The Story
Why it exists.
The beginning
Zara's approach to fragrance has always been about removing friction. Why pay for a story you didn't ask for? In 2017, the brand stripped the concept down to its thinnest possible layer: one flower, one supporting note, one base. I Love Petals. The name says everything. It's not trying to be a destination. It's a petal, singular, brief, beautiful in transit.
Three notes means nowhere to hide. Bergamot opens clean. Peony carries the middle with quiet confidence. Iris signs off with its signature powder, the violet-leaf earthiness that turns floral into something wearable rather than loud. No filler. No noise. The pyramid is a straight line, and that restraint is the entire point.
The evolution
The bergamot hits sharp and clean, citrus brightness that reads like the first page of something, then turns quickly. Twenty minutes in, peony takes over without announcement. It doesn't explode. It unfurls. For the next three hours, that's the story. Soft flowers close to the skin. The kind of fragrance a colleague leans in to notice, not one that precedes you into the room. When the petals finally drop, iris settles in. Powdery, slightly root-vegetable-earthy, the thing iris does when it remembers it grew from a rhizome. A quiet finish. No dramatics.

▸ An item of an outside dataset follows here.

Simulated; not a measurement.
{"formula": "Ca5Cr3O12Cl", "space_group": "P6_3", "property": "band gap and magnetic moments under pressure", "method": {"name": "r²SCAN+U (U = 1 eV on Cr), from cells of slightly less and more volume with the shape and atoms relaxed, at 0 K", "program": "dft", "known_error": "In our tests of r²SCAN on nine mostly stiff crystals without moments, the gap's dE/d ln V was on average 1.0 eV from the measured one and its dE/dP 7 meV per GPa, though a soft crystal's error per GPa can be many times that, and those tests say nothing of a magnet's slopes."}, "notes": ["The remaining notes are on the crystal's structure and ground state.", "r²SCAN+U can choose the wrong magnetic order, or give one to a crystal that really has none."], "caution": "Some of these results are doubtful; see the notes after them.", "structure": {"cell": {"a": 10.174, "c": 6.709}, "sites": [["Ca", "2b", "1/3", "2/3", 0], ["Ca", "2b", "1/3", "2/3", 0.4986], ["Ca", "6c", 0.0336, 0.2778, 0.75], ["Cr", "6c", 0.0302, 0.6187, 0.7531], ["Cl", "2a", 0, 0, 0.3535], ["O", "6c", 0.0854, 0.7403, 0.5562], ["O", "6c", 0.0933, 0.7363, 0.9525], ["O", "6c", 0.1439, 0.5372, 0.7472], ["O", "6c", 0.1509, 0.5208, 0.2507]], "relaxed_in": "r²SCAN+U (U = 1 eV on Cr)", "starting_structure": "a calculated one from the Materials Project"}, "values": {"gap_slope_with_pressure_meV_per_GPa": null, "gap_slope_with_log_volume_eV": null, "least_direct_gap_slope_with_log_volume_eV": null, "log_moment_slope_with_log_volume": null, "hydrostatic_bulk_modulus_GPa": null}, "ground_state": {"method": "r²SCAN+U", "program": "dft", "energy_above_hull_meV_per_atom": 3, "band_gap_eV": 0.62, "magnetic_order": "ferrimagnetic", "kind_of_order_is_decided_in_this_method": false}, "notes_on_the_results": {"notes": ["Under pressure the structure rearranges, with atoms moving by up to 0.33 Å, so the numbers that follow may be far off, and don't count as results. With 2% less and more volume (steps of 0.02 in ln V), and the shape and atoms relaxed, in the same magnetic order, the pressure changes by +1.19 and −1.12 GPa, which is a bulk modulus of 57.8 GPa. Each 1% of volume changes a by 0.39% and c by 0.21%. The r²SCAN+U gap changes by −6 meV when squeezed and by 0 meV when stretched, so dE/d ln V is 0.17 eV and dE/dP is −2.9 meV per GPa. The least direct gap changes by −4 meV when squeezed and by +2 meV when stretched, so its dE/d ln V is 0.14 eV and its dE/dP is −2.3 meV per GPa. The integral of the spin density's size, which is 0.18 μB per atom, changes by −0.18% when squeezed and by +0.20% when stretched, so d ln m/d ln V is 0.10. The net moment doesn't change.", "Its elastic constants didn't settle whether the structure is mechanically stable, and these results are for it with its symmetry kept.", "The remaining notes are on the crystal's structure and ground state.", "The crystal's relaxation began in space group P6_3/m with 42 atoms in the primitive cell, and didn't keep that symmetry.", "The magnetic order is undecided, since the lowest states are too close to rank with confidence.", "In our tests on oxides of tetravalent or pentavalent Cr, so narrow a gap in r²SCAN with a U was typically a quarter of HSE06's. So it may be several times too narrow, though the only one that we could set against measurement was too wide."]}, "run_times": {"this_property": ["r²SCAN+U relaxation in a fixed cell, 7 runs (42 atoms, 72 k-points, spin-polarised): from 3.0 min (5 steps) to 15 min (8 steps) on 16 vCPUs, summing to 59 min.", "r²SCAN+U single point with band energies, 3 runs (42 atoms, 72 k-points, spin-polarised): from 95 s to 1.8 min (both of those: bands at 43 k-points) on 16 vCPUs (AMD EPYC), summing to 5.0 min.", "Together these used 17 vCPU-hours."]}}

The scent breathes out rather than ending.
Cultural impact
Discontinued now, I Love Petals was modest in scope but found its audience. It served as an entry point for younger wearers exploring fragrance for the first time, and remains a reference point in Zara's catalog for those comparing Zara fragrances. The simplicity of the structure, three notes, no narrative, made it approachable rather than intimidating.